Hurricane Joaquin to Bring ‘Thousand-Year’ Rainfall to the Carolinas

Though it now appears that Hurricane Joaquin won’t make landfall on the United States, it will likely coincide with a storm that will bring a “thousand-year rainfall.”

Even without the hurricane reaching shore, new forecasts say that the effects of the storm will help bring “epic rainfall” to South Carolina, according to the writers at Weather Underground.

“The latest 3-day Quantitative Precipitation Forecast from NOAA’s Weather Prediction Center is calling for 10 – 15″ inches of rain for the majority of South Carolina, including the cities of Charleston and Columbia,” Weather Underground notes.

The latest forecast ascribes the major rainfall to what meteorologists call a “Predecessor Rain Event.” That is when tropical moisture swirling ahead of a landfalling tropical cyclone interacts with a surface front and upper-level trough to produce heavy rainfall. The heavy water-soaked clouds of Hurricane Joaquin is set to interact with the rain storm already forming over the area to bring “epic amounts of rainfall.”

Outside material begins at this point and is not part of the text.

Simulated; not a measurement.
{"formula": "FeP2TeO8", "space_group": "P-1", "property": "refractive index and optical absorption", "method": {"name": "r²SCAN+U by independent particles, moved to HSE06's gap, without excitons, local fields, phonons or spin–orbit coupling", "program": "dft", "known_error": "We have no test on magnets, and in our tests on 54 other crystals with direct gaps over 1.2 eV, it missed the refractive index measured below the gap by 3% on average."}, "notes": ["In a magnet one shift for all transitions is crude, and those within an ion's own shell, which colour many such crystals, are missing. If p, d or f levels of Te form a band edge, spin–orbit coupling mixes them, which can brighten a weak or forbidden transition, though not one that parity forbids, and can shrink the spread between polarisations.", "Spin–orbit coupling, which is left out, narrows the band gap by an estimated 0.07 eV, and may move the onsets by as much.", "The onsets share the error of HSE06's gap. In our tests on 44 magnetic insulators of 3d metals, HSE06 missed the measured gap, mostly an edge of absorption, by 0.7 eV on average, and was usually too wide.", "The remaining notes are on the crystal's structure and ground state.", "In our tests on oxides, the gap in r²SCAN with a U missed measured ones by 0.5 eV on average, and was about as often too wide as too narrow.", "r²SCAN+U can choose the wrong magnetic order, or give one to a crystal that really has none."], "caution": "Some of these results are doubtful; see the notes after them.", "structure": {"cell": {"a": 4.919, "b": 7.071, "c": 9.824, "alpha": 88.55, "beta": 82.3, "gamma": 88.82}, "sites": [["Fe", "2i", 0.0709, 0.1864, 0.2717], ["P", "2i", 0.1077, 0.7498, 0.3957], ["P", "2i", 0.3628, 0.7204, 0.9121], ["Te", "2i", 0.4121, 0.2822, 0.8037], ["O", "2i", 0.1101, 0.7498, 0.5479], ["O", "2i", 0.1812, 0.2902, 0.6373], ["O", "2i", 0.2153, 0.8826, 0.8491], ["O", "2i", 0.262, 0.5364, 0.8451], ["O", "2i", 0.2767, 0.6975, 0.0699], ["O", "2i", 0.2417, 0.9245, 0.3178], ["O", "2i", 0.3175, 0.5904, 0.3292], ["O", "2i", 0.3275, 0.2671, 0.1104]], "relaxed_in": "r²SCAN+U (U = 2.5 eV on Fe)", "starting_structure": "a calculated one from the Materials Project"}, "values": {"refractive_index_at_long_wavelengths": 1.77, "electronic_permittivity": 3.14, "refractive_index_at_589_nm": 1.81, "refractive_index_at_589_nm_by_polarisation": {"at 40° from b": 1.73, "at 50° from b": 1.84, "at 32° from c": 1.85}, "birefringence_at_long_wavelengths": 0.109, "birefringence_at_589_nm": 0.121, "abbe_number": 30, "onset_of_direct_absorption_at_1_per_μm_eV": 3.37, "onset_above_band_gap_eV": 0.27, "onset_of_direct_absorption_at_10_per_μm_eV": 4.96, "direct_absorption_at_589_nm_per_μm": 0, "efficiency_of_an_ideal_solar_cell_0.5_μm_thick_by_direct_absorption_percent": 1.3}, "ground_state": {"method": "r²SCAN+U", "program": "dft", "energy_above_hull_meV_per_atom": 46, "magnetic_order": "antiferromagnetic"}, "notes_on_the_results": {"notes": ["Every transition is moved up by 0.54 eV, which makes the least direct gap 3.11 eV, as in HSE06. That is also its band gap.", "The transition across r²SCAN+U's least direct gap is forbidden or nearly so: its Kane energy 2|p|²/m is under 0.01 eV. The first transition at that point whose mean Kane energy is 1 eV or more lies 2.26 eV higher.", "Some polarisation reaches 1 per μm at 3.18 eV, but from 3.66 to 4.06 eV none does, and only at 4.88 eV do they all. The first polarisation lies at 41° from b and the last at 18° from a, 78° apart. In between, the strongest absorption falls back to 0.00 per μm, at 3.78 eV.", "Up to 10 eV, the mean ε₂, smoothed, has a peak of 3.2 at 6.5 eV.", "Sunlight (AM1.5G) offers 1.3 mA/cm² above the band gap of 3.10 eV, of which a film 500 nm thick on a mirror, with no reflection at its front, absorbs 0.5. With only the radiative loss of a perfect absorber with that gap, a film's efficiency would be 1.3%.", "A weaker band lies below the main absorption, and the onset at 1 per μm may be either's.", "The remaining notes are on the crystal's structure and ground state.", "The crystal's relaxation moved far from the starting structure."]}, "run_times": {"this_property": ["HSE06 single point with band energies (48 atoms, 18 k-points, bands at 7 k-points, spin-polarised): 2.9 min on 32 vCPUs (AMD EPYC).", "r²SCAN+U single point with independent-particle optics, 2 runs (48 atoms, 60 k-points, spin-polarised): 5.1 min (1 k-point for the optics, 95 empty bands) and 42 min (164 empty bands) on 16 vCPUs (AMD EPYC).", "Together these used 14 vCPU-hours."]}}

The maximum rainfall predicted to fall in any 24-hour period during the 5-day period from 5 am EDT October 2 to 5 am EDT October 7, according to a high-resolution Weather Research Forecast (WRF) model run done by MetStat, Inc. (http://www.metstat.com.) In some areas of North Carolina and South Carolina, 24-hour rainfall amounts one would expect to fall only once in a thousand years are predicted.

Finally, the site notes that, “According to NOAA’s Precipitation Frequency Data Server, these could be 1-in-1000 year rains for some locations.”